*** PAGE TEXT Section Begins ***

Re: Java NPE when Loading a Dependency from Maven from within Zeppelin on AWS EMR

Posted by Jonathan Kelly <jo...@gmail.com>.
I have no idea if this is the cause, but you should
use org.apache.spark:spark-streaming-kinesis-asl_2.10:1.6.0 instead
of org.apache.spark:spark-streaming-kinesis-asl_2.10:1.5.2, since emr-4.3.0
includes Spark 1.6.0.

On Wed, Jan 27, 2016 at 3:00 PM Felipe Almeida <fa...@gmail.com>
wrote:

> Some of my last message is getting trimmed by google but the content is
> there.
>
> FA
>
> On 27 January 2016 at 22:59, Felipe Almeida <fa...@gmail.com>
> wrote:
>
>> Alright, here is my full code:
>>
>> *//paragraph one*
>> z.load("org.apache.spark:spark-streaming-kinesis-asl_2.10:1.5.2")
>>
>> import com.amazonaws.auth.DefaultAWSCredentialsProviderChain
>> import com.amazonaws.regions.RegionUtils
>> import com.amazonaws.services.kinesis.AmazonKinesisClient
>> import
>> com.amazonaws.services.kinesis.clientlibrary.lib.worker.InitialPositionInStream
>> import com.amazonaws.services.s3.AmazonS3Client
>>
>>
>> import org.apache.spark.streaming.{Minutes, Seconds, StreamingContext}
>> import org.apache.spark.streaming.kinesis._
>> import org.apache.spark.storage.StorageLevel
>>
>> import org.json4s.DefaultFormats
>> import org.json4s.jackson.JsonMethods.parse
>>
>> *//paragraph 2*
>> val credentials = new DefaultAWSCredentialsProviderChain().getCredentials
>> val endpointUrl = "kinesis.us-east-1.amazonaws.com"
>> val appName = "StoredashCollector-debug"
>> val streamName = XXXXX
>> val windowDuration = Seconds(10)
>> val rememberDuration = Minutes(7)
>>
>> val kinesisClient = new AmazonKinesisClient(credentials)
>> kinesisClient.setEndpoint(endpointUrl)
>> val numStreams =
>> kinesisClient.describeStream(streamName).getStreamDescription.getShards.size
>> val regionName = RegionUtils.getRegionByEndpoint(endpointUrl).getName()
>>
>> // problematic line here
>> val ssc = new StreamingContext(sc,windowDuration)
>> ssc.remember(rememberDuration)

*** PAGE TEXT Section Ends ***

* _EXERCISE_
Answer these from the thread on the Java NPE in Zeppelin:
1. Which version of Spark does emr-4.3.0 include?
2. What value is appName given in the code?
3. How many minutes is rememberDuration set to?

*** ENTRIES PROVIDED Section Begins ***

ML estimates for possibly hypothetical materials.

We ran ML-r2SCAN and r2SCAN+rVV10 on HoKTe4 (space group No. 125) and found that its low-frequency dielectric constant is 12.7. We ran ML-r2SCAN+U on Cu2HfO4 (space group I41/a) and found that its bulk modulus B0 is 209 GPa. When Zn3AsTe2 (space group No. 167) is calculated with ML-r2SCAN+rVV10, the plasma energy ħω_p is 3.16 eV. We ran ML-hybrid DFT (HSE06) on La2NH3 (space group No. 224) and found that its predicted energy gap is 1.13 eV. When CuNi5Te (space group No. 123) is calculated with ML-hybrid DFT (HSE06), the predicted energy gap is 0.00 eV. When ScLu3Sb4O16 (space group No. 8) is calculated with ML-DFT (r2SCAN), the electron band mass is 0.42 m0. When glassy silicon lanthanum aluminum tantalum oxynitride (Si0.3La0.28Al0.22Ta0.2O1.392N0.306) is calculated with ML-r2SCAN+rVV10 (remark: a learned potential made the glass), the Young's modulus is 97 GPa. When TaTiBaRbO6 (space group No. 156) is calculated with ML-DFT (r2SCAN), the electronic part of the relative permittivity (εel) is 4.96. When a germanium vacancy (V_Ge) in RbLa3GeS7 (space group No. 173) is calculated with ML-hybrid DFT (HSE06) (remark: further charges may be stable), the (0/+1) thermodynamic transition level above the valence band edge is 1.47 eV. When a (001) slab of Au4Ge3P5 (space group No. 1) is calculated with ML-DFT (r2SCAN), the work function φ is 5.01 eV. When KBa2LaPd4 (space group P21/m) is calculated with ML-DFT (r2SCAN), the E_form is -0.54 eV per atom. When AgYTeSe (space group No. 35) is calculated with ML-r2SCAN+rVV10, the predicted energy gap is 1.05 eV. We ran ML-r2SCAN+U and HSE06 on Ca6ZnNiO8 (space group P4/mmm) and found that its low-frequency dielectric constant is 23.5. We ran ML-r2SCAN+rVV10 with HSE06 band edges on single-layer PtSe2/Zn(10-10) (remark: this method failed a lab check) and found that its n-type Schottky barrier is 0.74 eV. When the rhombohedral Bi(0001)/monoclinic Cu2GeSe3(010) contact is calculated with ML-r2SCAN+rVV10 with HSE06 band edges (remark: this method failed a lab check), the n-type Schottky barrier is 0.01 eV. We ran ML-r2SCAN+rVV10 on amorphous Zn47In44Ga9 oxide (remark: a learned potential made the glass) and found that its density (d) is 6.22 g cm⁻³. We ran ML-r2SCAN+rVV10 with HSE06 band edges on yttrium on the gallium site (Y_Ga) in GaYSe3 (space group No. 160) (growth conditions most conducive to defect formation) (remark: further charges may be stable) and found that its formation energy with the Fermi level at midgap is 0.49 eV. When mercury at the yttrium position (Hg_Y) in CuYS2 (space group No. 62) (growth conditions most conducive to defect formation) is calculated with ML-r2SCAN with HSE06 band edges (remark: further charges may be stable), the formation energy with the Fermi level at midgap is 0.46 eV. We ran ML-hybrid DFT (HSE06) on Al2Ge2S7 (space group No. 187) and found that its predicted energy gap is 2.17 eV. We ran ML-DFT (r2SCAN) on GaPt5Mn2 (space group No. 55) and found that its E_form is -0.66 eV per atom. When MgVGa3RuO10 (space group F222) is calculated with ML-DFT (r2SCAN), the mh* is 6.1 m0. When aluminum at the germanium position (Al_Ge) in CdAg2GeSe4 (space group No. 121) is calculated with ML-DD-RSH-CAM (remark: further charges may be stable), the (-1/0) thermodynamic transition level above the valence band edge is 0.10 eV. When the D8m W5Si3(101)/tetragonal BiOF(001) contact is calculated with ML-r2SCAN+rVV10 with HSE06 band edges (remark: this method failed a lab check), the n-type Schottky barrier is 0.63 eV. We ran ML-DFT (r2SCAN) on melt-quenched amorphous Ti0.66Si0.2Cu0.14 (remark: a learned potential made the glass) and found that its E_form is -0.27 eV per atom.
{"formula": "PaO8", "sg": "No. 162", "xc": "ML-r2SCAN meta-GGA", "bulk modulus [GPa]": 27.1}
{"formula": "SrO3", "sg": "No. 140", "xc": "ML-r2SCAN meta-GGA", "bulk modulus [GPa]": 71}
{"formula": "NH4Ti(C2O4)2·2H2O", "sg": "No. 181", "xc": "ML-r²SCAN+U+rVV10", "bulk modulus [GPa]": 38.8}
{"formula": "TiC6", "sg": "No. 191", "xc": "ML-r2SCAN meta-GGA", "bulk modulus [GPa]": 249}
{"formula": "K7Na2LiAs", "sg": "P-6m2", "xc": "ML-r2SCAN meta-GGA", "bulk modulus [GPa]": 8.0}
{"formula": "Li2Cu5Si4Te14", "sg": "P-1", "xc": "ML-r²SCAN+U", "bulk modulus [GPa]": 24.4}
{"formula": "YGaSe3", "sg": "No. 12", "xc": "ML-r2SCAN meta-GGA", "bulk modulus [GPa]": 38.1}
{"formula": "Zn8TeSe2S5", "sg": "No. 111", "xc": "ML-r2SCAN meta-GGA", "bulk modulus [GPa]": 69}
{"formula": "Li2In5AgPtRh3", "sg": "No. 82", "xc": "ML-r2SCAN meta-GGA", "bulk modulus [GPa]": 115}
{"formula": "RbCr2OsO6", "sg": "No. 63", "xc": "ML-r²SCAN+U", "bulk modulus [GPa]": 57}
{"formula": "OsBe4Ge", "sg": "No. 216", "xc": "ML-r2SCAN meta-GGA", "bulk modulus [GPa]": 195}
{"formula": "Sc3Al2Ru4Rh4", "sg": "No. 123", "xc": "ML-r2SCAN meta-GGA", "bulk modulus [GPa]": 192}
{"formula": "LaCu2Hf", "sg": "No. 164", "xc": "ML-DFT (PBEsol)", "bulk modulus [GPa]": 83}
{"formula": "ZnIn2SiN4", "sg": "No. 7", "xc": "ML-r2SCAN meta-GGA", "bulk modulus [GPa]": 171}
{"formula": "MgMnRhCu", "sg": "No. 119", "xc": "ML-r2SCAN meta-GGA", "bulk modulus [GPa]": 123}
{"formula": "Sr11In13Sn2Au4", "sg": "No. 65", "xc": "ML-r2SCAN meta-GGA", "bulk modulus [GPa]": 39.9}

Neural-network predictions (not simulated directly)

- tetragonal Rh$_4$Zn (I4/m): ML-r2SCAN average imaginary part of the interband relative permittivity (800–2500 nm) 91.2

Neural-network predictions for known or invented materials (not first-principles results)

(110) CuAlTaO5 surface (space group C2/c)
functional: ML-r²SCAN
energy of filled surface states above the top of the valence band: 0.219 eV

beta-NaAlO2
functional: ML-r²SCAN
birefringence: 0.012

*** ENTRIES PROVIDED Section Ends ***

* _EXERCISE ANSWER_
1. Spark 1.6.0
2. "StoredashCollector-debug"
3. 7